Some of the photos/footage we had seen from there was stunning.
When we arrived to the villa we were staying in the girl who checked us it provided us with a map of the national park and said that we should go there in the afternoon and get the big waterfalls out of the way. I asked her about Aiden and how easy it would be with his pram. She said that there were some steps, that once you were down at the lakes then it was mainly flat. She also said that on the second day we should do the other waterfalls. This route was longer but flat most of the way.

We arrived to the park and sorted out the park entrace fee and figured out how the parking worked. The decent down to the lakes was a long ramp...easy with the pram.
Once we arrived to the bottom this turned into a wooden walkway. The planks used hadn't been levelled but were just raw pieces of timber and it was very difficult and very bumpy for Aiden in the pram. The narrow walkway (without railing) was full of busloads of japanese tourists whick made it even harder to get through it. We were so busy strugling with getting through the crowds that it was very hard to enjoy and take in the scenery. The walkway was constructed only a few metres from some of the smaller but more scenic waterfalls and with all the people even without the pram it would have been not so as enjoyable as it could have been.
Fortunately the walkway was fairly short and once we hit gravel walkways the going became a lot easier. By this time the busloads had also turned back the same way they came so less crowds. At the end of the circuit we came to this little picturesque lake that had these small tour boats running on it to transport people from one side of the lakes to the other.
We took the boat across to the other side and found the dreaded 200 steps (I think Kim counted 211) from the lake shore back up to the busstop for the bus that would take us back to the carpark. At this point stairs were easy as long as there were no wooden logs or crowds.
Dinner tasted extra good this evening...a massive trout.
Next morning we went back to the park and started on the second circut that had been suggested to us. Again we encountered the wooden log walkways and this time they just kept going. we saw other people with prams who were also struggling. I did have a carrying harness with me, but it was fairly hot and Aiden doesn't like sitting in it for very long so I only carried him in it for short periods of time.
The walks themselves were not that crowded, but every time there was a waterfall it was really crowded and hard to get an unobstructed view.
The walk itself was really nice and the water in the lakes has this amazing turquiose blue colour from the limestone deposits in the water.
And the water is so clear that you can see all the fish swimming around.
It is these deposits that form the lakes and the waterfalls.
The track ended up at the same lake as the day before so we had to take the tourboat across. One of the families with a pram tried to jump the queue by carrying their pram down the hill and he dropped their baby out of the pram...what a chaos, but fortunately the baby was ok.

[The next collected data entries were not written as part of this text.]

Simulation summary

compound  space group  case  functional  remark  V/N [Å³/atom]  expt.
monoclinic Ag6AsPS8  Pm  [100] axis strained uniaxially by -0.8%  DFT-PBEsol  -  21.1  -
tetragonal CsIn4Cl5  I4/m  -  vdW-DF3-opt2  -  33.8  -
tetragonal YGaN2  I-42d  -  DFT-r2SCAN  -  13.3  -
Ti3HfCN3  I4mm  -  DFT-r2SCAN  -  10.3  -
BaRhO2  Cmcm  -  DFT-PBEsol  -  16.4  -
hexagonal GaAl2N3  P63mc  -  DFT-PBEsol  -  10.8  -
tetragonal V2Pd  P4/nmm  external pressure of 4 GPa  DFT (LDA)  -  12.9  -
tetragonal Pt3Zn  I4/mmm  -  DFT (LDA)  -  14.4  Pt3Zn (Pm-3m): volume = 14.75 Å³/atom (diffraction)
L12 titanium trialuminide  Pm-3m  -  DFT-PBEsol  -  15.4  -
orthorhombic cadmium metaborate (CdB2O4)  Cccm  [100] axis strained uniaxially by -1.6%  DFT-PBEsol  -  9.3  -
tetragonal VHfCN  P4/nmm  -  DFT-PBEsol  -  10.4  -
tetragonal MgZnO2  P-4m2  external pressure of 4.5 GPa  rigid-ion Morse (force field)  -  11.5  -
orthorhombic ScInO2ClBr  Pmm2  -  HSE06+D3(BJ)  -  19.3  -
orthorhombic Ca2PdCuN2  Pmmm  -  DFT-PBEsol  doubtful: it relaxed to a cell whose proportions differ from the given one's by over 8%  15.5  -
orthorhombic Cd4PbS3Se2  Imm2  -  DFT (LDA)  -  27.4  -
orthorhombic potassium cyanide (KCN)  Pmmn  -  vdW-DF3-opt1  -  21.3  -
hexagonal BaZnGe  P63/mmc  (0001) plane strained biaxially by +1.6%  DFT-HSE06  -  28.6  unstrained BaZnGe (P63/mmc): volume = 27.68 Å³/atom (diffraction)
SnGeS4  Cmmm  -  DFT (LDA)  -  20.9  -
rhombohedral Mg3Zn2S3Se2  R3m  -  SevenNet-0 (machine-learned potential)  -  23.3  -
CrB-type vanadium monoboride  Cmcm  (100) plane strained biaxially by +1.2%  r2SCAN+D3(BJ)  -  9.0  unstrained VB (Cmcm): volume = 9.43 Å³/atom (diffraction)
orthorhombic ScIrGa2  Cmcm  [010] axis strained uniaxially by -3%  DFT-PBEsol  -  16.3  -
cubic LiNiAl2  Fm-3m  -  r2SCAN+rVV10  -  12.4  -
trigonal AlSiS3  P-31m  -  r2SCAN+D3(BJ)  -  19.4  -
RbNa2OCl  P4/mbm  -  DFT-PBEsol  -  22.7  -
Y3Zn2Al  C2/m  -  SevenNet-0 (machine-learned potential)  -  23.3  -
trigonal SrCa2F6  P-31m  -  PET-MAD-S 1.6+D3(BJ) (machine-learned potential)  -  16.7  -
trigonal TaGeAs  P3212  -  DFT-r2SCAN  -  16.4  -
Sn3BiSbSe6  P312  -  HSEsol+SOC  -  28.2  -
cubic Nb2Ru6B  Fm-3m  -  HSE12  -  13.4  -
orthorhombic CaLaIn4  Imm2  [100] axis strained uniaxially by -2%  DFT-PBEsol  -  26.7  -
tetragonal CoPtNi2GeSi  P4mm  -  HSEsol  -  11.9  -
hcp Cd  P63/mmc  -2.25% uniaxial strain along [11-20]  rSCAN  -  22.5  unstrained Cd (P63/mmc): volume = 21.59 Å³/atom (diffraction)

| Crystal | Symmetry | observed | Functional | Remark | Result |
|---|---|---|---|---|---|
| trigonal K$_{3}$NaRu$_{2}$O$_{8}$ | P$\bar{3}$m1, #164 | - | DFT (r2SCAN) | - | largest atomic moment 0.78 μB; magnetisation 0.00 T; lead of parallel spins over the best other order -6 meV per magnetic atom |
| manganocolumbite (manganese(II) niobate) | - | - | DFT (r2SCAN) | - | largest atomic moment 4.11 μB; magnetisation 0.00 T; lead of parallel spins over the best other order -3 meV per magnetic atom |
| YCr2Si2C | P4/mmm | - | DFT (r2SCAN) | - | largest atomic moment 1.35 μB; magnetisation 0.00 T; size of the spin polarisation at Fermi level 0.00 %; lead of parallel spins over the best other order -18 meV per magnetic atom |
| monoclinic Li$_{4}$Ni$_{3}$Ti$_{3}$Sb$_{2}$O$_{16}$ | Cm, #8 | - | r2SCAN+U | - | largest atomic moment 1.67 μB; magnetisation 0.00 T; lead of parallel spins over the best other order -4 meV per magnetic atom |
| trigonal FeCo$_{4}$Ga | P3m1, #156 | - | DFT (r2SCAN) | - | largest atomic moment 3.00 μB; magnetisation 1.67 T; size of the spin polarisation at Fermi level 58 %; lead of parallel spins over the best other order 82.7 meV per magnetic atom |
| perovskite CdVO$_{3}$ | Pnma, #62 | - | DFT (r2SCAN) | the magnetic order is undecided | largest atomic moment 0.83 μB; magnetisation 0.22 T; size of the spin polarisation at Fermi level 100 %; lead of parallel spins over the best other order 2 meV per magnetic atom |
| hexagonal Co$_{2}$P (dicobalt phosphide) | P$\bar{6}$, #174 | - | DFT (r2SCAN) | - | largest atomic moment 1.22 μB; magnetisation 0.00 T; size of the spin polarisation at Fermi level 0.00 % |
| La3GdO | Pm-3m | - | DFT (r2SCAN) | - | largest atomic moment 7.86 μB; magnetisation 0.00 T; size of the spin polarisation at Fermi level 0.00 %; lead of parallel spins over the best other order -133 meV per magnetic atom |
| SrReO4 | Pbcn | - | DFT (r2SCAN) | the magnetic order is undecided | largest atomic moment 0.38 μB; magnetisation 0.13 T; lead of parallel spins over the best other order -1 meV per magnetic atom |
| orthorhombic Sc$_{3}$As$_{2}$ | Pnma, #62 | - | DFT (r2SCAN) | the magnetic order is undecided | largest atomic moment 0.17 μB; magnetisation 0.09 T; size of the spin polarisation at Fermi level 4 %; lead of parallel spins over the best other order 3 meV per magnetic atom |
| IrVO5 | C2/c | - | r2SCAN+U | - | largest atomic moment 0.29 μB; magnetisation 0.00 T; size of the spin polarisation at Fermi level 0.00 %; lead of parallel spins over the best other order -4 meV per magnetic atom |
| rhombohedral MnGa | R$\bar{3}$m, #166 | MnGa (L1_0, P4/mmm): saturation magnetisation 0.78 T | DFT (r2SCAN) | - | largest atomic moment 3.48 μB; magnetisation 0.00 T; size of the spin polarisation at Fermi level 0.00 %; lead of parallel spins over the best other order -62 meV per magnetic atom |
| cubic Ti$_{6}$ZnSn | Pm$\bar{3}$, #200 | - | DFT (r2SCAN) | - | largest atomic moment 0.55 μB; magnetisation 0.00 T; size of the spin polarisation at Fermi level 0.00 %; lead of parallel spins over the best other order -10 meV per magnetic atom |
| rhombohedral V$_{5}$Cr$_{4}$Ru | R$\bar{3}$m, #166 | - | DFT (r2SCAN) | - | largest atomic moment 1.73 μB; magnetisation 0.16 T; size of the spin polarisation at Fermi level 60 % |
| rhombohedral Zr$_{2}$MnFe$_{3}$ | R$\bar{3}$m, #166 | - | DFT (r2SCAN) | - | largest atomic moment 2.88 μB; magnetisation 0.91 T; size of the spin polarisation at Fermi level 14 %; lead of parallel spins over the best other order 88 meV per magnetic atom |
| tetragonal K$_{3}$MgCo$_{2}$F$_{9}$ | P4/mmm, #123 | - | r2SCAN+U | - | largest atomic moment 2.62 μB; magnetisation 0.00 T; lead of parallel spins over the best other order -44 meV per magnetic atom |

According to PET-OMat-S (machine-learned potential), MgRh5 (space group #155) has a lowest optical-branch frequency at the BZ center (negative for an imaginary mode) of 91.12 cm-1.
At the DFT (PBEsol) level, CaMgSe2 (space group R3m) shows a bulk modulus B0 of 57 GPa.
At the r2SCAN meta-GGA level, ordered Mg0.25Cd0.5Zn0.25Te (space group #25) shows a volume per atom of 33.1 Å³/atom.
According to PBEsol+D3, Sr2SiO4 (strontium orthosilicate) (space group #139) (at the lattice parameters of Ca2SiO4) has a computed band-gap energy of 4.07 eV.
At the HSE06+D3 level, TeS2 (tellurium disulfide) (space group #166) (-3% biaxial strain in (0001), no Poisson relaxation) (remark: without LO-TO splitting) shows a highest Γ-point phonon frequency of 333 cm-1.
According to r2SCAN meta-GGA, PtCu (space group #123) has a basal-plane resistivity due to electron-phonon scattering at 300 K of 5.832 μΩ cm, a phonon resistivity ρph parallel to c at T = 300 K of 6.271 μΩ cm, a total EPC strength λ of 0.284 and a conduction-electron mean free path at 300 K of 15.42 nm.
According to DFT-LDA, BaCuIn3 (space group #119) has a density of states N(E) averaged over approximately EF ± 0.2 eV of 0.422 states/eV per atom.
According to r2SCAN meta-GGA, BeO (beryllium oxide) (space group #216) (under an applied pressure of 2 GPa) has a volume per atom of 6.8 Å³/atom. Experiment gives BeO (P63mc) at ambient pressure a volume of 6.90 Å³/atom (diffraction).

In the afternoon when we returned to the villa we put Aiden to bed and rushed back down to the park to re-do part of the walk from the day before. It was later in the afternoon so it wasn't as crowded and we found it a lot more pleasurable.
Kim kept asking about a partucular viewpoint of the waterfalls. We were unable to find this viewpoint, but there was a particular track that was closed for maintenance and I am sure that the viewpoint is from this track.

Anyway...in terms of expectations we found that Plitvice under delivered. we found that Krka National Park was amazing, less crowded (or a least more of a local Croatian crowd) and more pram friendly.